The suspect accused of killing 22 people at an El Paso Walmart told authorities that he was targeting “Mexicans” and confessed to carrying out the shooting rampage when he surrendered to authorities, according to police.

Law enforcement officials responding to the scene on Saturday spotted a car stopped at an intersection not far from the Walmart, an El Paso police detective wrote in an arrest warrant affidavit obtained by The Washington Post. They then saw a man — identified as Patrick Crusius, the 21-year-old charged with capital murder in the case — get out of the car with his hands in the air, the affidavit said.

He told them, “I’m the shooter,” Detective Adrian Garcia said in the affidavit, which was filed to a judge on Sunday, the day after the shooting.

Just to be clear, this was an act of terrorism.

* Robert Costa reports that smart Republicans are freaking out about the suburbs:

Republicans face a reckoning in the red-state suburbs that have long been a bedrock for the party, propelled by the stormy confluence of President Trump’s searing racial attacks, economic turbulence and frustration with government inaction after last weekend’s deadly mass shootings in Texas and Ohio.

The GOP lost its House majority in 2018 after it fared poorly with suburban voters, particularly women. Party leaders are increasingly alarmed that they have made little progress winning them back.

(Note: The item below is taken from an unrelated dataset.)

DFT results

r2SCAN + Boltzmann transport with a constant relaxation time gives Ca$_{2}$Ag$_{7}$ (space group Cmcm) (r2SCAN structure, axes b < a < c) (remark: this method missed its lab check on Hall coefficients for a constant mean free path) a weak-field ordinary Hall coefficient at 295 K with the magnetic field along the a axis of 2.99 ×10⁻¹⁰ m³/C, an ordinary Hall coefficient for B ∥ b and ω$_{cτ}$ ≪ 1 at 295 K (R$_{H}$ < 0 for electrons) of 1.32 ×10⁻¹⁰ m³/C, a 295 K low-field ordinary Hall coefficient (B along c, electrons negative, holes positive) of 4.80 ×10⁻¹⁰ m³/C and a direction-averaged ordinary low-field Hall coefficient R$_{H}$ at 295 K (negative for electrons) of 3.04 ×10⁻¹⁰ m³/C. r2SCAN with spin–orbit coupling + Boltzmann transport with a constant relaxation time predicts that Sr$_{2}$Pd$_{2}$Al (space group Fdd2) (r2SCAN structure, axes c < a < b) (remark: the same calculation in r2SCAN missed its lab check on Hall coefficients for a constant mean free path; the mean Hall coefficient's sign depends on the scattering that is assumed) has a weak-field ordinary Hall coefficient at 295 K with the magnetic field along the a axis of -7.13 ×10⁻¹⁰ m³/C, an ordinary Hall coefficient for B ∥ b and ω$_{cτ}$ ≪ 1 at 295 K (R$_{H}$ < 0 for electrons) of -2.50 ×10⁻¹⁰ m³/C, a 295 K low-field ordinary Hall coefficient (B along c, electrons negative, holes positive) of -12.3 ×10⁻¹⁰ m³/C and a direction-averaged ordinary low-field Hall coefficient R$_{H}$ at 295 K (negative for electrons) of -7.30 ×10⁻¹⁰ m³/C. HSE06 + Boltzmann transport with a constant relaxation time predicts that TaRhGe (space group Pnma) (r2SCAN structure, axes b < a < c) (remark: the same calculation in r2SCAN missed its lab check on Hall coefficients for a constant mean free path; the mean Hall coefficient's sign depends on the scattering that is assumed) has a weak-field ordinary Hall coefficient at 295 K with the magnetic field along the a axis of -17.8 ×10⁻¹⁰ m³/C, an ordinary Hall coefficient for B ∥ b and ω$_{cτ}$ ≪ 1 at 295 K (R$_{H}$ < 0 for electrons) of -2.89 ×10⁻¹⁰ m³/C, a 295 K low-field ordinary Hall coefficient (B along c, electrons negative, holes positive) of -42.8 ×10⁻¹⁰ m³/C and a direction-averaged ordinary low-field Hall coefficient R$_{H}$ at 295 K (negative for electrons) of -21.2 ×10⁻¹⁰ m³/C. r2SCAN + Boltzmann transport with a constant mean free path gives CsCl-type RhIn (space group Pm-3m) (r2SCAN structure) (remark: this method missed its lab check; the lattice has imaginary phonons at 295 K in one or more functionals; the mean Hall coefficient's sign depends on the scattering that is assumed) a low-field Hall coefficient R$_{0}$ at T = 295 K of -1.85 ×10⁻¹⁰ m³/C. PBEsol + Boltzmann transport with a constant relaxation time gives YPtSi (space group Pnma) (r2SCAN structure, axes b < a < c) (remark: the same calculation in r2SCAN missed its lab check on Hall coefficients for a constant mean free path; a component's sign depends on the scattering that is assumed; so anisotropic that a polycrystal's value can lie far from the mean) a weak-field ordinary Hall coefficient at 295 K with the magnetic field along the a axis of 6.75 ×10⁻¹⁰ m³/C, an ordinary Hall coefficient for B ∥ b and ω$_{cτ}$ ≪ 1 at 295 K (R$_{H}$ < 0 for electrons) of 0.693 ×10⁻¹⁰ m³/C, a 295 K low-field ordinary Hall coefficient (B along c, electrons negative, holes positive) of 3.99 ×10⁻¹⁰ m³/C and a direction-averaged ordinary low-field Hall coefficient R$_{H}$ at 295 K (negative for electrons) of 3.81 ×10⁻¹⁰ m³/C. LAK + Boltzmann transport with a constant mean free path predicts that LaCuPb (space group P63/mmc) (r2SCAN structure) (remark: the same calculation in r2SCAN missed its lab check; the mean Hall coefficient's sign depends on the scattering that is assumed; so anisotropic that a polycrystal's value can lie far from the mean) has a weak-field ordinary Hall coefficient at 295 K with the magnetic field along the a axis of -6.33 ×10⁻¹⁰ m³/C, a 295 K low-field ordinary Hall coefficient (B along c, electrons negative, holes positive) of -0.547 ×10⁻¹⁰ m³/C and a direction-averaged ordinary low-field Hall coefficient R$_{H}$ at 295 K (negative for electrons) of -4.41 ×10⁻¹⁰ m³/C. HSE06 + Boltzmann transport with a constant relaxation time gives bismuth iridate (Bi$_{2}$Ir$_{2}$O$_{7}$) (space group Fd$\bar{3}$m) (r2SCAN structure) (remark: the same calculation in r2SCAN missed its lab check on Hall coefficients for a constant mean free path) a low-field Hall coefficient R$_{0}$ at T = 295 K of 3.11 ×10⁻¹⁰ m³/C. r2SCAN with spin–orbit coupling + Boltzmann transport with a constant relaxation time predicts that BaPtAs$_{2}$ (space group Cmcm) (r2SCAN structure, axes c < a < b) (remark: the same calculation in r2SCAN missed its lab check on Hall coefficients for a constant mean free path; so anisotropic that a polycrystal's value can lie far from the mean) has a weak-field ordinary Hall coefficient at 295 K with the magnetic field along the a axis of -3.53 ×10⁻¹⁰ m³/C, an ordinary Hall coefficient for B ∥ b and ω$_{cτ}$ ≪ 1 at 295 K (R$_{H}$ < 0 for electrons) of 0.968 ×10⁻¹⁰ m³/C, a 295 K low-field ordinary Hall coefficient (B along c, electrons negative, holes positive) of 7.43 ×10⁻¹⁰ m³/C and a direction-averaged ordinary low-field Hall coefficient R$_{H}$ at 295 K (negative for electrons) of 1.62 ×10⁻¹⁰ m³/C. HSE06 + Boltzmann transport with a constant mean free path predicts that LiCu$_{2}$Si (space group Fm$\bar{3}$m) (r2SCAN structure) (remark: the same calculation in r2SCAN missed its lab check) has a low-field Hall coefficient R$_{0}$ at T = 295 K of 1.63 ×10⁻¹⁰ m³/C. HSE06 + Boltzmann transport with a constant mean free path gives HfNi$_{4}$As$_{2}$ (space group P4$_{2}$/mnm) (r2SCAN structure) (remark: the same calculation in r2SCAN missed its lab check) a weak-field ordinary Hall coefficient at 295 K with the magnetic field along the a axis of -0.031 ×10⁻¹⁰ m³/C, a 295 K low-field ordinary Hall coefficient (B along c, electrons negative, holes positive) of 3.44 ×10⁻¹⁰ m³/C and a direction-averaged ordinary low-field Hall coefficient R$_{H}$ at 295 K (negative for electrons) of 1.13 ×10⁻¹⁰ m³/C. HSE06 + Boltzmann transport with a constant relaxation time predicts that SrPdCd2 (space group Cmcm) (r2SCAN structure, axes a < c < b) (remark: the same calculation in r2SCAN missed its lab check on Hall coefficients for a constant mean free path; the mean Hall coefficient's sign depends on the scattering that is assumed; so anisotropic that a polycrystal's value can lie far from the mean) has a weak-field ordinary Hall coefficient at 295 K with the magnetic field along the a axis of -1.36 ×10⁻¹⁰ m³/C, an ordinary Hall coefficient for B ∥ b and ω$_{cτ}$ ≪ 1 at 295 K (R$_{H}$ < 0 for electrons) of 1.15 ×10⁻¹⁰ m³/C, a 295 K low-field ordinary Hall coefficient (B along c, electrons negative, holes positive) of 2.20 ×10⁻¹⁰ m³/C and a direction-averaged ordinary low-field Hall coefficient R$_{H}$ at 295 K (negative for electrons) of 0.666 ×10⁻¹⁰ m³/C. r2SCAN + Boltzmann transport with a constant mean free path predicts that Nb2Se3 (space group P21/m) (r2SCAN structure, axes b < a < c) (remark: this method missed its lab check; a component's sign depends on the scattering that is assumed; the bands' parts of the mean Hall coefficient nearly cancel, so unequal scattering could change even its sign; so anisotropic that a polycrystal's value can lie far from the mean) has a direction-averaged ordinary low-field Hall coefficient R$_{H}$ at 295 K (negative for electrons) of 0.634 ×10⁻¹⁰ m³/C. r2SCAN with spin–orbit coupling + Boltzmann transport with a constant mean free path predicts that Sr$_{3}$Au$_{2}$ (space group R$\bar{3}$) (r2SCAN structure) (remark: the same calculation in r2SCAN missed its lab check; the mean Hall coefficient's sign depends on the scattering that is assumed) has a weak-field ordinary Hall coefficient at 295 K with the magnetic field along the a axis of 8.66 ×10⁻¹⁰ m³/C, a 295 K low-field ordinary Hall coefficient (B along c, electrons negative, holes positive) of -2.78 ×10⁻¹⁰ m³/C and a direction-averaged ordinary low-field Hall coefficient R$_{H}$ at 295 K (negative for electrons) of 4.84 ×10⁻¹⁰ m³/C. PBEsol + Boltzmann transport with a constant mean free path predicts that SrCd$_{2}$ (space group Imma) (r2SCAN structure, axes a < b < c) (remark: the same calculation in r2SCAN missed its lab check) has a weak-field ordinary Hall coefficient at 295 K with the magnetic field along the a axis of -1.55 ×10⁻¹⁰ m³/C, an ordinary Hall coefficient for B ∥ b and ω$_{cτ}$ ≪ 1 at 295 K (R$_{H}$ < 0 for electrons) of 2.61 ×10⁻¹⁰ m³/C, a 295 K low-field ordinary Hall coefficient (B along c, electrons negative, holes positive) of 0.895 ×10⁻¹⁰ m³/C and a direction-averaged ordinary low-field Hall coefficient R$_{H}$ at 295 K (negative for electrons) of 0.652 ×10⁻¹⁰ m³/C. PBEsol + Boltzmann transport with a constant mean free path gives ZrMoSi (space group Pnma) (r2SCAN structure, axes b < a < c) (remark: the same calculation in r2SCAN missed its lab check; a component's sign depends on the scattering that is assumed) a weak-field ordinary Hall coefficient at 295 K with the magnetic field along the a axis of 0.510 ×10⁻¹⁰ m³/C, an ordinary Hall coefficient for B ∥ b and ω$_{cτ}$ ≪ 1 at 295 K (R$_{H}$ < 0 for electrons) of -4.72 ×10⁻¹⁰ m³/C, a 295 K low-field ordinary Hall coefficient (B along c, electrons negative, holes positive) of -2.34 ×10⁻¹⁰ m³/C and a direction-averaged ordinary low-field Hall coefficient R$_{H}$ at 295 K (negative for electrons) of -2.18 ×10⁻¹⁰ m³/C. PBEsol + Boltzmann transport with a constant relaxation time gives Cu2As (space group P4/nmm) (r2SCAN structure) (remark: the same calculation in r2SCAN missed its lab check on Hall coefficients for a constant mean free path) a weak-field ordinary Hall coefficient at 295 K with the magnetic field along the a axis of 0.688 ×10⁻¹⁰ m³/C, a 295 K low-field ordinary Hall coefficient (B along c, electrons negative, holes positive) of 1.45 ×10⁻¹⁰ m³/C and a direction-averaged ordinary low-field Hall coefficient R$_{H}$ at 295 K (negative for electrons) of 0.941 ×10⁻¹⁰ m³/C.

Instead, Trump’s incessant feuds, his hard-line position on immigration — including federal raids that left children without their parents — and the stock market’s tumult amid his trade standoff with China threaten to further alienate suburban voters ahead of the 2020 campaign, even in states that have traditionally elected Republicans.

Who could have predicted that there would be some political downsides to allowing Donald Trump to take over their party?

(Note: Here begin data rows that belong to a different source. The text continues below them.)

DFT results

Calculations on AgAu₃Sn₃ (space group R3̄) with r2SCAN+SOC yield a V/N of 23 Å³ per atom.
With PBEsol, we obtain for GaMg₈(001) surface (space group I4/mmm) (6.6 Å thin film) a work function of 3.6 eV.
Calculations on CFe₂Sn₂Y₂ (space group C2/m) with HSE06 yield a N(E) within ~0.2 eV of EF of 0.376 states/eV per atom.
Calculations on Pd6MnCoPt2Ni14 (space group Fmm2) with PBEsol yield a mass density of 11.27 g/cc, an average nearest-neighbor distance ⟨dNN⟩ of 2.538 Å, a lattice parameter a of 7.325 Å, a unit cell dimension b of 7.350 Å, a c lattice constant of 21.51 Å and a mean separation ⟨d⟩ between cobalt and its 12 closest neighbors of 2.584 Å.
With PBEsol, we obtain for Cu₂NiRh (space group R3̄m) a lattice parameter a of 2.571 Å and a c lattice constant of 24.74 Å.
Calculations on Cu₂Si(101̄0) surface (space group P6̄2m) (4.0 Å thin film) with LDA (remark: doubtful: it includes the strain energy of another functional's geometry) yield a surface energy σ of 1.5 J m⁻².
Calculations on Hg₃SeTe₂(010) surface (space group Imm2) (6.8 Å thin film) with LDA (remark: doubtful: it includes the strain energy of another functional's geometry) yield a surface energy σ of 0.3 J m⁻².
Calculations on Nb-site In in NbRh (space group P4/mmm) (25% In-doped) with r2SCAN yield a lattice parameter a of 2.902 Å, a c lattice constant of 3.774 Å, an average distance from the dopant site to its 12 nearest neighbors of 2.826 Å and a change in cell volume per atom of 1.617 %.
Calculations on Mg-site Al in MgNiP (space group P4/nmm) (1 in every 16 substituted) with r2SCAN yield a N(E) within ~0.4 eV of EF of 0.506 states/eV per atom.
With PBEsol+DMFT, we obtain for a neutral Te vacancy in Fe3GeTe2 (space group P63/mmc) (36-atom cell) a largest persistent d-electron local moment in the paramagnet of 2.189 μ_B and a maximum equal-time d-shell moment of 2.524 μ_B.
With PBEsol, we obtain for Fe-site Pd in L12 AlFe₃ (4.17% Pd-doped) a N(E) within ~0.4 eV of EF of 0.754 states/eV per atom, a spin polarization ratio near the Fermi energy of -27.23 %, a net spin magnetization integrated over the cell of 52.16 μ_B and a largest local magnetic moment (spin contribution) of 2.327 μ_B.
Calculations on Co₂CuNi₂(101̄0) surface (space group P3̄m1) (6.4 Å thin film) with PBEsol yield a N(E) within ~0.2 eV of EF of 1.192 states/eV per atom, a spin polarization ratio near the Fermi energy of -71.62 % and a largest local magnetic moment (spin contribution) of 1.927 μ_B.
With PBEsol, we obtain for CrN(112̄0) surface (space group P6₃/mmc) (4.0 Å thin film) a work function of 4.4 eV.
With LDA, we obtain for MgLa2Y (space group C2/m) a N(E) within ~0.4 eV of EF of 1.199 states/eV per atom.
With PET-OMat-S (machine-learned potential), we obtain for AsH₂Rb₄SbSn₂ (space group Pm) a Voigt–Reuss–Hill shear modulus of 7.50 GPa, a VRH-averaged elastic modulus E of 19.30 GPa, a max. Γ phonon freq. (computed cell) of 1347 cm^-1, a ΔE_mix vs. P21/m Rb₂SbSnH and P21/m Rb₂AsSnH of 4.513 meV/atom, a Poisson's ratio (Voigt–Reuss–Hill average) of 0.286 and a polycrystalline longitudinal sound velocity of 2.593 km s⁻¹.
Calculations on MnPt2Pd6 (space group C2/m) with HISS (remark: not the ground state) yield a calculated band gap of 0.0 eV.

First-principles data

DFT (PBEsol) predicts that a tetragonal intermetallic Ba2RhPdGa(101) slab [No. 129] (thickness t = 8.5 Å) has an average DOS within approximately ±0.2 eV of the Fermi level of 0.562 states/eV per atom.
r2SCAN meta-GGA gives the (11-20) surface of hexagonal zirconium nickel silicide (ZrNiSi) [No. 186] (thickness t = 8.0 Å) an average DOS within approximately ±0.2 eV of the Fermi level of 0.512 states/eV per atom.
r2SCAN meta-GGA gives orthorhombic intermetallic Ta3Mo [No. 71] an average DOS within approximately ±0.2 eV of the Fermi level of 0.878 states/eV per atom and a mean Fermi velocity ⟨vF⟩ of 4.965 10⁵ m/s.
HSE12s gives a thin (10-10)-oriented layer of intermetallic RhIn2 (about 13 Å thick, with magnesium in place of the outermost indium) an average DOS within approximately ±0.2 eV of the Fermi level of 0.327 states/eV per atom.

* Lulu Garcia-Navarro argues that the media failed Latinos by not making it clear right away that they were the targets in El Paso.

* Michael Kruse reports on how Kamala D. Harris’s ability to navigate San Francisco’s high society enabled her political rise.

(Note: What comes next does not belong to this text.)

Q: What does HSE06 give for CoRhAl in P3m1?
A: The density of electronic states g(E) within roughly 0.2 eV on either side of the Fermi level is 0.325 states/eV per atom, the degree of spin polarisation around EF is 12.09 % and the highest spin magnetic moment among all atomic sites is 2.265 μB.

* Joe Fox, Adrian Blanco, Jennifer Jenkins, Julie Tate and Wesley Lowery explain what they’ve found in tracking 4,400 police shootings in the five years since Ferguson.

* John Fritze reports that in rallies he has held since becoming president, Trump has used words like "predator," "invasion," "alien," "killer," "criminal" and "animal" more than 500 times.

* Robert Kuttner reports on the next wave of primary challenges to congressional Democrat incumbents.

* Ross Baker describes how the NRA, which he once belonged to, lost him.

* Ryan Reilly reports that in the Trump era the Justice Department has essentially stopped pushing for police reform.

* Jill Filipovic explains how evangelical purity culture explains Trumpism.

* Natasha Korecki and Christopher Cadelago report on the mad rush for candidates to beef up their ground games in Iowa.

* Richard Friedman says that most mass shooters do not have a mental illness; rage and weaponry are often enough.